ESM and CommonJS are different systems with different loading models (static vs dynamic, asynchronous vs synchronous). Migration requires understanding the resolution algorithm, caching, interop limitations, and changes to the build pipeline.
Many developers think that migration is simply replacing syntax: `const foo = require('foo')` → `import foo from 'foo'`. But in practice, problems arise: 1. **Top-level await** blocks dependent modules 2. **Dynamic imports** (`require(variable)`) need to be rewritten to `import()` 3. **Pure ESM packages** (node-fetch v3+, chalk v5+) break CJS projects 4. **Dual package hazard** duplicates state 5. **File extensions** become mandatory Migration is an architectural change, not a syntax refactor. You need to change package.json, build configuration, understand module resolution, and test interop scenarios.
Key Ideas
- **CommonJS (require/module.exports):** Synchronous, dynamic system. Modules are executed at runtime, cached in `require.cache`, wrapped in a function. You can use computed paths, conditional imports. Ideal for Node.js, does not work in browsers without a bundler.

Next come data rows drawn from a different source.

Mo 1.754 9.245 24.205
Mo 2.936 0.202 26.421
Mo 5.957 1.063 26.421
Mo 0.753 1.925 26.421
Mo 3.773 2.786 26.421
Mo 6.794 3.647 26.421
Mo 1.59 4.508 26.421
Mo 4.611 5.37 26.421
Mo 7.631 6.231 26.421
Mo 2.427 7.092 26.421
Mo 5.448 7.953 26.421
Mo 8.469 8.815 26.421

The stack (Mo55O2Si38Ti19), relaxed in r2SCAN under constraints:
114
Lattice="8.2254 0 0 0.3277 9.4739 0 0 0 33" pbc="T T F"
Si 0.713 1.214 6.5
Si 3.481 1.155 6.5
Ti 6.21 1.184 6.507
Si 7.676 3.523 6.5
Ti 2.179 3.553 6.507
Si 4.908 3.582 6.5
Si 3.645 5.892 6.5
Ti 6.374 5.921 6.507
Si 0.877 5.951 6.5
Ti 2.343 8.29 6.507
Si 5.072 8.319 6.5
Si 7.84 8.26 6.5
Ti 0 0 8.623
Si 2.729 0.03 8.63
Si 1.466 2.339 8.63
Ti 4.195 2.368 8.623
Si 6.923 2.398 8.63
Ti 0.164 4.737 8.623
Si 5.661 4.707 8.63
Si 2.893 4.767 8.63
Si 1.63 7.076 8.63
Ti 4.359 7.105 8.623
Si 7.087 7.135 8.63
Si 5.824 9.444 8.63
Si 6.848 0.014 10.73
Ti 0.1 2.39 10.762
Si 2.815 2.412 10.802
Si 5.577 2.364 10.761
Si 1.559 4.714 10.806
Ti 4.287 4.751 10.789
Si 7 4.782 10.784
Si 5.714 7.035 10.764
Si 2.935 7.132 10.803
Ti 8.459 7.127 10.839
Si 1.737 9.444 10.84
Ti 4.435 9.456 10.75
Si 4.936 1.22 12.836
Si 7.627 1.153 12.755
Ti 6.334 8.283 12.83
Si 3.67 3.527 12.855
Ti 6.331 3.51 12.941
Si 0.784 3.584 12.948
Si 7.62 5.913 12.937
Si 3.619 8.191 12.886
Ti 2.172 5.903 13.005
Si 5.066 5.911 13.034
Si 0.906 8.385 13.03
Ti 2.163 1.26 13.093
Ti 6.749 0.442 14.952
O 2.708 1.583 15.001
Ti 2.373 3.551 15.007
Si 7.966 2.729 15.053
Si 5.221 4.372 15.138
Si 0.302 5.433 15.13
Ti 4.099 9.413 15.065
Si 3.49 6.25 15.172
Si 6.167 7.476 15.251
Si 1.154 8.341 15.374
O 5.122 1.233 15.764
Mo 6.089 2.617 17.054
Mo 6.901 5.226 17.092
Mo 0.083 0.904 17.165
Mo 2.984 1.768 17.17
Mo 0.844 3.505 17.21
Mo 3.866 4.348 17.227
Mo 1.727 6.065 17.152
Mo 4.74 6.905 17.219
Mo 7.774 7.786 17.233
Mo 2.59 8.64 17.31
Mo 5.642 9.388 17.311
Mo 6.799 0.481 19.379
Mo 1.583 1.342 19.373
Mo 4.587 2.177 19.351
Mo 7.582 3.054 19.371
Mo 2.389 3.908 19.421
Mo 5.42 4.749 19.387
Mo 0.213 5.618 19.386
Mo 3.224 6.473 19.424
Mo 1.062 8.207 19.429
Mo 4.113 9.07 19.439
Mo 6.274 7.31 19.453
Mo 5.257 0.028 21.62
Mo 0.055 0.89 21.617
Mo 3.077 1.749 21.612
Mo 6.101 2.604 21.603
Mo 0.891 3.468 21.608
Mo 3.918 4.32 21.606
Mo 6.935 5.177 21.617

- **ES Modules (import/export):** Asynchronous, static system. The dependency graph is built before code execution (tree-shaking, static errors). Live bindings instead of copies. Extensions are mandatory. Works in both browsers and Node.js. The future of JavaScript.
- **Module Resolution:** A complex algorithm with checking package.json "exports", searching in the node_modules hierarchy, and trying extensions. The "type" field in package.json determines the format of .js files. .mjs is always ESM, .cjs is always CommonJS.
- **Caching:** Modules are loaded once, the result is cached by the absolute path. Automatic singletons. Circular dependencies are resolved through partial loading. In ESM, the cache is not directly accessible.
- **Interop:** ESM can import CJS (default import always, named sometimes). CJS CANNOT require() ESM (only async import()). Dual packages require "exports" to avoid state duplication. Migrating to ESM is an architectural change, not just a syntax replacement.
Related topics
Module System is closely related to other aspects of Node.js:
- Event Loop — ESM loading is asynchronous - it occurs through the Event Loop. Top-level await in ESM can block the entire dependency graph.
- V8 Engine — V8 parses modules and builds a dependency graph. Static imports allow V8 to optimize loading through speculative parsing.
- Worker Threads — Each Worker has its own module cache. Shared modules between workers require explicit transfer through the Worker constructor or the worker_threads API.
Вопросы для размышления
- Your project uses CommonJS. One of the dependencies has been updated to pure ESM. What migration strategies are available? In what order would you apply them?
- Why is static analysis of ESM useful for optimizations (tree-shaking, bundling), but limits flexibility (no conditional imports at the top-level)?
- You are publishing a library that should work in both CommonJS and ESM projects. How to configure package.json "exports" to avoid dual package hazard?